Q: Do you think it’s better to have someone in the org to review/approved content that’s shared (eg, a SME) or to allow user feedback to drive what’s meaningful (star ratings, comments, likes, etc.) and should stay/be removed from platform?
A: The short answer is both. The organization needs to provide the structure and programmatic guidelines to ensure consistency and that overarching learning objectives are being met, so it is critical that key organizational SMEs take an active role in the review process for both content and learner journeys/pathways.
Additionally, as the curation system takes hold and becomes more mature, it is imperative to listen to the learner base – what do they find most valuable (topically, format wise, etc.), what types of assets are more popular and/or leveraged the most, what items get rated the highest, what is the most visited, etc. It is critical that feedback channels be implemented to proactively and continually seek guidance and feedback from the learner base in order to continually enhance the overall program in a way that is most meaningful to the learner base,
Q: If implementing across an organization, do you recommend piloting first with a smaller business unit?
A: Based on our experience, we would recommend as a best practice, to first pilot your roll out with a small sample size or area of the business. Using this approach allows organizations to identify a number of potential hurdles such as:
- Technical challenges
- Learner feedback around content and learning journeys/pathways,
- Allows organizational leadership the opportunity to see this learning model in practice and to engage on a smaller scale
- Allows L&D teams to observe how learners engage with the system (both the learning system and the technology)
- Allows L&D teams to measure and leverage data to make longer term planning decisions
- Allows the program team to make any course corrections and adjustments prior to formal launch
- Allows teams to understand how technology may (or may not) work within their current technology landscape and affords the time to address any unforeseen challenges
There are many factors to consider when rolling out a pilot, such as size, complexity and global scalability, but generally speaking this is a best practice to ensure your larger roll out is a success and where possible you can avoid potential pitfalls once the formal launch date occurs.

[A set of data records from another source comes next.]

Approximate values from a learned model for materials that may not exist:

formula  symmetry  functional  magnetic moment per atom [μB/atom]
Mg3NiNb2O9  P321  ML-r2SCAN  0.001
BiCu5S4  Pmmn  ML-r2SCAN  0.000
Fe8PtC7  P-6m2  ML-PBEsol  0.001
Zn2CoSbO6  Pbam  ML-r²SCAN+rVV10  0.000
Ca3CoGa4O10  Pca2_1  ML-r²SCAN+U  0.014
LiGaIrO6  P-31c  ML-r2SCAN  0.004
CoNi4Cu5  C2/m  ML-revTPSS  0.301
Bi6MnTe9I2  P-3m1  ML-r²SCAN+rVV10  0.000
Al2CdGeBiTe2  P-1  ML-r²SCAN+rVV10  0.000
MnCo5Se6  P2/m  ML-r2SCAN  0.120
Eu2CrO  Fm-3m  ML-r2SCAN  1.749
Sr5Sb2O2  Ima2  ML-r²SCAN+rVV10  0.000
Li2In3H2  Pmmn  ML-PBEsol  0.000
ordered Mg0.2Zn0.8O  Cmc2_1  ML-r2SCAN  0.000
NaIn2HfSiN5  Pm  ML-r2SCAN  0.000
MnRu3  P-3  ML-revTPSS  0.000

{"formula": "rhombohedral Fe3Co2NiGe2", "sg": "R3m", "xc": "ML-r2SCAN", "shear modulus [GPa]": 75}
{"formula": "monoclinic Ba4In3Ga3Ag2", "sg": "Cm", "xc": "ML-r²SCAN+rVV10", "shear modulus [GPa]": 19.3}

Q: Do you recommend establishing a governance council/group? If so, is there an optimal number of participants and what disciplines/functions should they represent?
A: We strongly encourage that our clients establish a governance council that maintains responsibility for overseeing the overarching program governance model. Related to number and types of participants, it really varies based on organizational structure, global reach, size of learner population, etc. We strongly encourage our clients to have cross-functional representation on the governance council including representation from the following groups: L&D, the lines of business, IT, and leadership.